The Board of Directors has selected Allen, Gibbs & Houlik, L.C. as
the Company's independent auditors for the ensuing fiscal year.  Allen,
Gibbs & Houlik, L.C. has served as the Company's independent auditors
since November 20, 1998.  A representative of  Allen, Gibbs & Houlik, L.C.
is expected to be present at the Annual Meeting to answer appropriate
questions, but does not intend to make a statement.
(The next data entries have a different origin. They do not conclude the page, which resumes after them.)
Si 0.833 1.987 17.248
O 2.349 2.587 17.259
Si 6.921 7.119 17.267
O 3.021 5.594 17.438
O 8.357 10.893 17.448
H 3.098 10.559 17.611
O 6.755 1.98 18.238
O 5.022 3.993 18.156
H 9.717 4.01 18.163
O 1.08 7.195 18.22
O 9.998 8.98 18.252
Si 5.387 8.532 18.39
O 11.204 1.181 18.552
Si 6.318 3.391 18.9
O 7.564 4.439 18.911
O 9.564 6.42 18.961
Si 10.622 7.66 18.973
Si 7.988 6.005 19.141
O 6.003 9.811 19.243
O 4.772 7.509 19.527
Si 10.921 1.209 20.141
O 5.853 3.117 20.406
O 9.329 1.152 20.498
O 11.039 8.101 20.472
O 4.669 0.781 20.748
O 0.669 2.579 20.677
O 7.713 6.303 20.728
Si 5.656 10.394 20.724
O 0.7 10.749 20.76
O 3.258 2.947 21.018
Si 4.558 7.663 21.133
Si 4.719 2.326 21.238
O 1.591 4.949 21.396
Si 10.931 9.415 21.411
O 7.037 10.881 21.384
O 3.03 7.258 21.473
O 4.915 9.196 21.536
Si 8.597 0.238 21.632
Si 1.782 3.33 21.566
O 9.351 9.694 21.665
O 5.51 6.679 21.981
Si 6.999 6.098 22.175
Si 2.333 6.061 22.307
O 6.962 4.544 22.651
O 5.209 2.491 22.777
O 0.78 9.147 22.815
O 8.759 0.966 23.061
O 1.52 2.82 23.076
O 3.487 5.244 23.101
O 1.357 6.671 23.435
O 7.706 6.949 23.364
Si 6.19 3.48 23.608
H 1.961 3.255 23.812
Si 0.666 8.026 23.968
O 10.026 7.683 24.275
Si 8.102 1.213 24.505
O 7.208 2.56 24.461
Si 3.916 5.122 24.641
O 5.311 4.322 24.681
Si 8.573 7.192 24.703
O 7.206 10.802 24.929
O 2.709 4.255 25.308
O 4.072 6.571 25.33
O 1.349 8.569 25.314
O 9.325 1.453 25.541
O 8.676 5.791 25.536
O 7.963 8.352 25.669
O 5.447 8.836 25.722
H 2.826 10.572 25.817
Si 6.899 9.549 25.913
O 0.76 2.707 26.208
Si 4.559 7.663 26.42
Si 2.153 9.42 26.423
Si 2.055 3.579 26.616
Si 10.15 2.249 26.666
O 9.34 3.616 27.035
Si 8.98 5.205 27.01
O 3.264 8.399 27.064
O 3.187 2.64 27.285
O 5.398 4.161 27.435
O 6.949 10.163 27.427
O 5.424 6.85 27.543
O 1.685 4.761 27.65
O 10.238 6.038 27.644
O 1.119 9.973 27.552
O 5.421 1.459 27.737
O 10.343 1.189 27.895
O 7.67 5.464 27.933
Si 4.623 2.84 27.99
Si 6.068 5.48 28.121
Si 6.178 0.228 28.475
Si 0.602 5.542 28.545
Si 11.024 10.758 28.556
O 9.921 9.704 29.153
O 1.38 6.752 29.281
O 5.104 10.204 29.29
O 7.24 0.902 29.487
O 4.42 3.14 29.577
O 10.89 4.501 29.623
H 2.349 2.339 29.67
O 5.781 5.394 29.729
O 0.922 0.308 29.904

A periodic cell (H5O69Si133, charge +1), relaxed in HSE06:
207
Lattice="10.8886 0 0 0 10.8886 0 0.5359 0.1607 30.0152" pbc="T T T"
O 2.826 8.195 0.168
O 8.314 2.728 0.268
Si 4.409 4.146 0.63
Si 1.674 7.1 0.613
Si 3.911 9.346 0.617
Si 1.278 1.262 0.698
Si 7.244 1.577 0.773
Si 9.454 3.764 0.835
Si 9.215 9.165 0.754
Si 7.524 7.439 1.171
Si 2.823 5.416 1.861
Si 2.811 0.029 1.982
Si 5.661 2.771 2.047
Si 0.115 8.205 1.982
Si 5.498 8.203 1.982
Si 8.333 5.451 2.065
Si 8.311 10.869 2.099
Si 0.064 2.611 2.17
Si 4.224 1.379 3.323
Si 1.499 4.078 3.323
Si 4.196 6.737 3.309
Si 6.951 4.12 3.447
Si 9.73 6.815 3.409
Si 6.888 9.544 3.409
Si 1.46 9.564 3.37
Si 9.65 1.27 3.527
Si 2.86 2.728 4.698
Si 0.169 5.41 4.748
Si 2.84 8.146 4.664
Si 8.294 8.162 4.729
Si 8.295 2.713 4.779
Si 5.552 5.459 4.754
Si 0.149 10.845 4.831
Si 5.522 10.907 4.755
Si 1.506 1.375 6.1
Si 6.913 1.363 6.112
Si 4.199 4.082 6.093
Si 9.675 4.067 6.108
Si 1.51 6.805 6.082
Si 6.927 6.815 6.101
Si 4.174 9.506 6.072
Si 9.637 9.501 6.134
Si 8.298 5.435 7.437
Si 11.016 8.138 7.45
Si 5.557 8.181 7.448
Si 2.841 10.882 7.445
Si 0.138 2.712 7.471
Si 5.559 2.73 7.454
Si 2.853 5.447 7.459
Si 8.282 10.89 7.468
Si 4.197 1.366 8.79
Si 9.648 1.359 8.833
Si 1.498 4.076 8.816
Si 6.94 4.082 8.809
Si 4.213 6.814 8.826
Si 9.663 6.778 8.801
Si 1.473 9.518 8.801
Si 6.905 9.543 8.818
Si 8.281 8.146 10.12
Si 2.867 2.722 10.169
Si 8.284 2.728 10.193
Si 5.59 5.445 10.166
Si 11.02 5.421 10.161
Si 2.835 8.181 10.176
Si 5.541 10.927 10.16
Si 11.013 10.872 10.173
Si 1.51 1.349 11.512
Si 6.87 1.396 11.546
Si 4.238 4.085 11.531
Si 9.666 4.087 11.543
Si 1.493 6.771 11.517
Si 6.953 6.809 11.526
Si 9.618 9.492 11.485
Si 4.181 9.585 11.521
Si 11.051 2.707 12.849
Si 10.952 8.089 12.825
Si 5.569 8.217 12.805
Si 8.208 10.837 12.799
Si 2.903 5.45 12.883
Si 8.311 5.453 12.912
Si 2.842 10.923 12.942
Si 5.555 2.775 12.98
Si 9.591 1.313 14.053
Si 1.423 9.438 14.123
Si 1.553 4.054 14.212
Si 4.271 6.891 14.196
Si 6.876 9.521 14.242
Si 6.956 4.164 14.334
Si 9.649 6.795 14.318
Si 4.191 1.411 14.371
Si 10.869 10.753 15.375
Si 8.37 2.678 15.507
Si 2.81 8.177 15.511
Si 11.094 5.394 15.564
Si 5.753 5.764 15.643
Si 8.241 8.189 15.631
Si 3.03 2.974 15.745
Si 5.575 10.904 15.658
O 1.04 0.88 16.101
Si 10.098 3.655 16.752
Si 7.257 1.159 16.904
Si 4.202 4.631 16.85
Si 1.777 6.564 16.874
Si 4 9.636 16.875
Si 9.383 9.757 16.883
Si 0.803 2.016 17.23
O 2.319 2.608 17.227
Si 6.896 7.134 17.252
O 2.998 5.61 17.401
O 8.333 10.912 17.405
H 3.088 10.573 17.584
O 5.005 4.013 18.119
H 9.682 4.053 18.108
O 6.74 2.011 18.193
O 1.048 7.206 18.177
O 9.975 8.991 18.203
Si 5.368 8.549 18.382
O 11.171 1.251 18.553
Si 6.295 3.411 18.868
O 7.538 4.46 18.895
O 9.54 6.446 18.944
Si 10.599 7.681 18.934
Si 7.97 6.021 19.127
O 5.976 9.829 19.233
O 4.763 7.53 19.525
Si 10.898 1.25 20.14
O 5.821 3.126 20.368
O 11.028 8.138 20.422
O 9.312 1.187 20.511
O 4.653 0.795 20.744
O 0.647 2.609 20.697
O 7.705 6.311 20.716
Si 5.64 10.41 20.714
O 0.679 10.781 20.733
O 3.238 2.959 21.016
Si 4.556 7.682 21.129
Si 4.701 2.341 21.218
O 1.584 4.966 21.422
Si 10.915 9.442 21.37
O 7.024 10.895 21.366
O 3.035 7.264 21.473
O 4.903 9.215 21.531
Si 8.581 0.25 21.622
Si 1.77 3.346 21.578
O 9.336 9.71 21.625
O 5.522 6.714 21.98
Si 7.004 6.116 22.167
Si 2.329 6.084 22.317
O 6.948 4.565 22.642
O 5.201 2.515 22.751
O 0.759 9.169 22.774
O 8.741 0.943 23.067
O 1.52 2.828 23.084
O 3.477 5.273 23.119
O 1.352 6.714 23.432
O 7.731 6.949 23.356
Si 6.179 3.494 23.589
H 1.963 3.259 23.818
Si 0.661 8.074 23.947
O 10.028 7.734 24.286
O 7.196 2.567 24.431
Si 8.084 1.221 24.501
O 5.302 4.323 24.673
Si 3.911 5.126 24.651
Si 8.581 7.22 24.7
O 7.182 10.824 24.948
O 2.71 4.252 25.315
O 4.073 6.566 25.35
O 1.357 8.646 25.272
O 9.304 1.478 25.534
O 8.704 5.829 25.546
O 7.945 8.375 25.654
O 5.434 8.84 25.743
Si 6.88 9.564 25.921
H 2.833 10.617 25.872
O 0.752 2.709 26.209
Si 4.542 7.667 26.432
Si 2.144 9.447 26.424
Si 2.04 3.588 26.619
Si 10.139 2.26 26.658
O 9.344 3.636 27.028
Si 8.977 5.223 27.015
O 3.238 8.403 27.053
O 3.163 2.659 27.312
O 5.379 4.165 27.449
O 6.925 10.178 27.435
O 1.652 4.777 27.633
O 5.397 6.854 27.562
O 1.094 9.967 27.555
O 10.214 6.05 27.693
O 5.388 1.466 27.775
O 10.328 1.188 27.878
O 7.648 5.468 27.91
Si 4.6 2.854 28.012
Si 6.052 5.484 28.125
Si 6.164 0.238 28.493
Si 0.592 5.543 28.563
Si 11.007 10.766 28.554
O 9.91 9.717 29.175
O 1.388 6.734 29.31
O 5.112 10.207 29.323
O 7.229 0.917 29.497
O 4.397 3.17 29.593
O 10.899 4.493 29.641
H 2.379 2.32 29.704
O 5.788 5.398 29.735
O 0.904 0.326 29.899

                              VOTE REQUIRED

The three nominees for election as directors at the Annual Meeting
of Stockholders who receive the greatest number of votes cast for the
election of directors at that meeting by the holders of the Company's
common stock, a quorum being present, shall become directors at the
conclusion of the tabulation of votes.

Under Kansas Law and the Company's Articles of Incorporation and By-
laws, the aggregate number of votes entitled to be cast by all
stockholders present in person or represented by proxy at the meeting,
whether those stockholders vote "for", "against" or abstain from voting,
will be counted for purposes of determining the minimum number of
affirmative votes required for approval of other proposals presented at
the meeting, and the total number of votes cast "for" a matter will be
counted for purposes of determining whether sufficient affirmative votes
have been cast.  An abstention from voting on a matter by a stockholder
present in person or represented by proxy at the meeting has the same
legal effect as a vote "against" the matter even though the stockholder or
interested parties analyzing the results of the voting may interpret such
a vote differently.

                         MANNER IN WHICH THE PROXIES
                                WILL BE VOTED

The Company proposes to vote management proxies and all unmarked
proxies for the election of each of the three nominees to the Board, each
to hold office until the next annual meeting and until his successor is
elected and has qualified.  In the event that any nominee is not available
to serve as a director at the time of election, which the Company has no
reason to anticipate, proxies may be voted for such substitute nominee as
the Company may propose.

The Board knows of no other matter to be presented at the meeting.
 However, if any other matter properly comes before the meeting, the
persons named in the proxy form enclosed will vote in accordance with
their judgment upon such matters.  Stockholders who do not expect to
attend in person are urged to execute and return the enclosed form of
proxy.  Moreover, it is important that the proxies be returned promptly.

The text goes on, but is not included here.